Activity list →
**1)** Answer these questions from the forum post below about merging XML files into a single CSV.
(a) What field do all of the XML files have in common?
(b) What value is inside the id element of the item data?
(c) What is the name of the file that the script opens for writing?
**2)** List every comment in the script shown in the forum post below about merging XML files into a single CSV.

Passage →
************

Carver Stone Carver Stone - 3 months ago 15
Python Question

python merge multiple xmls to single CSV

Here's a snippet from a script I'm trying to put together to make my life easier. I have a bunch of XML files from different API sources. They have different items in them and different amount of fields. What they do all have in common is a common field like "clientid".

What I want to do is end up with a CSV that has the combined headers of all the XMLs with their corresponding data. So i need to be able to make sure that all the info from the "clientid" of 12345 adds onto the end of the row for the client id of the same name in the "itemid" pull

item data:

<item>
<id>99899</id>
<client-id>12345</client-id>


part of script:

def parseXML():
### Parse XML and convert to CSV ###
#Get XML Source #
tree = ET.fromstring(getdata)
# open a file for writing
xmlTest01 = open('xmlTest01.csv', 'w')
# create the csv writer object
csvwriter = csv.writer(xmlTest01)
item_head = []

count = 0
for member in tree.findall('item'):
item = []
if count == 0:
id = member.find('id').tag
item_head.append(id)
clientid = member.find('client-id').tag
item_head.append(clientid)

id = member.find('id').text
item.append(id)

************

Provided data →
Trigonal MoRu3Si2C2 from first principles

MoRu3Si2C2 was built from MoAl3Si2C2 (R-3m; itself made from WTi3C4 by substitution) by replacing Al by Ru.

We optimised the atoms and lattice with plane-wave PBEsol in Quantum ESPRESSO, keeping the symmetry. For comparison we relaxed it with the machine-learned potential PET-OMAD-S.

Computing times, on virtual CPUs of a shared server
Method | k-points | One run
PBEsol (Quantum ESPRESSO) | 15×15×15 | 4.5 min on 16 CPUs
LAK (VASP) | 15×15×15 | not given
PET-OMAD-S | n/a | under 1 s on 1 CPU
One run is the wall time to compute the 8-atom cell from scratch, at fixed geometry with those k-points, plus any analysis of its bands, orbitals and charges, which differs between methods.

A machine-learned potential finds that this structure, once disturbed, distorts and gains at least 178 meV per atom. The density of states is a broadened average over interpolated bands, and can be 20% or more from the value at the Fermi level itself. The formation energy's elemental references include diamond-cubic C.

Trigonal, R-3m (No. 166, hexagonal axes), with a = 2.846 Å, c = 39.932 Å
C 6c (0, 0, 0.1316)
Ru 6c (0, 0, 0.2327), 3b (0, 0, 1/2)
Si 6c (0, 0, 0.3843)
Mo 3a (0, 0, 0)

Formation energy (eV/atom): PBEsol gives 0.209, PET-OMAD-S gives 0.183
Volume per atom (Å³): PBEsol gives 11.67, PET-OMAD-S gives 11.66
Bulk modulus (GPa): PET-OMAD-S gives 254
Density of states at E_F (states/eV per atom): PBEsol gives 0.70

It has no band gap in PBEsol, and the states at the Fermi level are mainly Ru d and Mo d.

At 0 K, PET-OMAD-S finds it unstable, with imaginary vibration at the zone centre (down to 130i cm⁻¹). In PBEsol it is unstable against its elements.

************

Answers provided →
**1)**
(a) "clientid"
(b) 99899
(c) xmlTest01.csv

**2)**
- Parse XML and convert to CSV
- Get XML Source
- open a file for writing
- create the csv writer object